### Activity
All entries, exactly as written, should be output again.

### Exercise materials
Simulation summary

crystal, symmetry, case, measured, theory, remark, result
V3MoRu2, P4/mmm, -, -, HSE, -, theoretical band gap 0.00 eV
Zn3Si2GeP6, C2, -, -, GGA-PBEsol, -, electron effective mass 0.20 electron masses
Ba3Ga2O6, I4/mmm, -, -, LDA, -, formation energy -2.65 eV per atom
ZrV2S4Se2, P-3m1, under biaxial strain of -1.5% in the (0001) plane, -, rVV10, -, theoretical band gap 0.00 eV
Al2PSb, Pmc21, at 6 gigapascals, -, r²SCAN, without LO-TO splitting, highest zone-center phonon 469 cm⁻¹
GaN (gallium nitride), P42/mnm, -, GaN (P63mc): volume = 11.52 Å³/atom (diffraction), r²SCAN, -, volume 12.0 Å³ per atom
Cs2Hg3Sn2S8, P-1, -, -, LDA (VWN), -, theoretical band gap 1.55 eV
monoclinic HfO2, P21/c, -2% biaxial strain in the (010) plane, "HfO2 (P21/c): a = 5.117, b = 5.175, c = 5.291 Å (on the paper's own axes); unstrained HfO2 (monoclinic, baddeleyite type, P21/c): density = 10.108 g/cm³ (298 K, X-ray density)", r²SCAN, -, lattice constant a 4.991 Å; lattice constant b 5.236 Å; lattice constant c 5.164 Å; density 10.50 g/cm³; mean distance to the nearest neighbour 2.054 Å; shortest distance from Hf to its first shell of neighbours 2.022 Å
LiTiIrSn, F-43m, -, -, r²SCAN+D3(BJ)-ATM, -, static dielectric constant 30.1
Cs2PdH4, P42/mnm, +2.4% uniaxial strain parallel to [001], -, r²SCAN, -, theoretical band gap 3.16 eV
SbP3O4F4, P1, lattice parameters set to AsP3O4F4 values, -, DD-PBE0+SOC, -, theoretical smallest direct gap 6.318 eV
Cr2Pt4NiPd, I4/mmm, -, -, MS1, -, density of states within about 0.4 eV of the Fermi level 0.862 states/eV per atom; spin polarisation near the Fermi level 29.75 %; largest spin moment on one atom 2.991 μB
La2NiZn, Amm2, under biaxial strain of +3% in the (001) plane, -, r²SCAN, -, lowest optical phonon at the zone centre (negative if imaginary) 34.09 cm⁻¹
Sr3Sc4O9, R-3, -, -, GGA-PBEsol, -, lowest optical phonon at the zone centre (negative if imaginary) -130.8 cm⁻¹; mean electronic relative permittivity 4.397; long-wavelength refractive index (mean over directions) 2.097; birefringence (extraordinary less ordinary index) 0.056
SiF3, Fm-3m, -, -, SCAN+rVV10, -, volume 14.4 Å³ per atom
LaNbO4, P4/nbm, -, "LaNbO4 (C2/c): optical gap = 4.35 eV (from a fit that allows for excitons, at an unstated temperature, by diffuse reflectance, on a powder)", HSE, -, theoretical smallest direct gap 5.420 eV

### The completed task
Simulation summary

crystal, symmetry, case, measured, theory, remark, result
V3MoRu2, P4/mmm, -, -, HSE, -, theoretical band gap 0.00 eV
Zn3Si2GeP6, C2, -, -, GGA-PBEsol, -, electron effective mass 0.20 electron masses
Ba3Ga2O6, I4/mmm, -, -, LDA, -, formation energy -2.65 eV per atom
ZrV2S4Se2, P-3m1, under biaxial strain of -1.5% in the (0001) plane, -, rVV10, -, theoretical band gap 0.00 eV
Al2PSb, Pmc21, at 6 gigapascals, -, r²SCAN, without LO-TO splitting, highest zone-center phonon 469 cm⁻¹
GaN (gallium nitride), P42/mnm, -, GaN (P63mc): volume = 11.52 Å³/atom (diffraction), r²SCAN, -, volume 12.0 Å³ per atom
Cs2Hg3Sn2S8, P-1, -, -, LDA (VWN), -, theoretical band gap 1.55 eV
monoclinic HfO2, P21/c, -2% biaxial strain in the (010) plane, "HfO2 (P21/c): a = 5.117, b = 5.175, c = 5.291 Å (on the paper's own axes); unstrained HfO2 (monoclinic, baddeleyite type, P21/c): density = 10.108 g/cm³ (298 K, X-ray density)", r²SCAN, -, lattice constant a 4.991 Å; lattice constant b 5.236 Å; lattice constant c 5.164 Å; density 10.50 g/cm³; mean distance to the nearest neighbour 2.054 Å; shortest distance from Hf to its first shell of neighbours 2.022 Å
LiTiIrSn, F-43m, -, -, r²SCAN+D3(BJ)-ATM, -, static dielectric constant 30.1
Cs2PdH4, P42/mnm, +2.4% uniaxial strain parallel to [001], -, r²SCAN, -, theoretical band gap 3.16 eV
SbP3O4F4, P1, lattice parameters set to AsP3O4F4 values, -, DD-PBE0+SOC, -, theoretical smallest direct gap 6.318 eV
Cr2Pt4NiPd, I4/mmm, -, -, MS1, -, density of states within about 0.4 eV of the Fermi level 0.862 states/eV per atom; spin polarisation near the Fermi level 29.75 %; largest spin moment on one atom 2.991 μB
La2NiZn, Amm2, under biaxial strain of +3% in the (001) plane, -, r²SCAN, -, lowest optical phonon at the zone centre (negative if imaginary) 34.09 cm⁻¹
Sr3Sc4O9, R-3, -, -, GGA-PBEsol, -, lowest optical phonon at the zone centre (negative if imaginary) -130.8 cm⁻¹; mean electronic relative permittivity 4.397; long-wavelength refractive index (mean over directions) 2.097; birefringence (extraordinary less ordinary index) 0.056
SiF3, Fm-3m, -, -, SCAN+rVV10, -, volume 14.4 Å³ per atom
LaNbO4, P4/nbm, -, "LaNbO4 (C2/c): optical gap = 4.35 eV (from a fit that allows for excitons, at an unstated temperature, by diffuse reflectance, on a powder)", HSE, -, theoretical smallest direct gap 5.420 eV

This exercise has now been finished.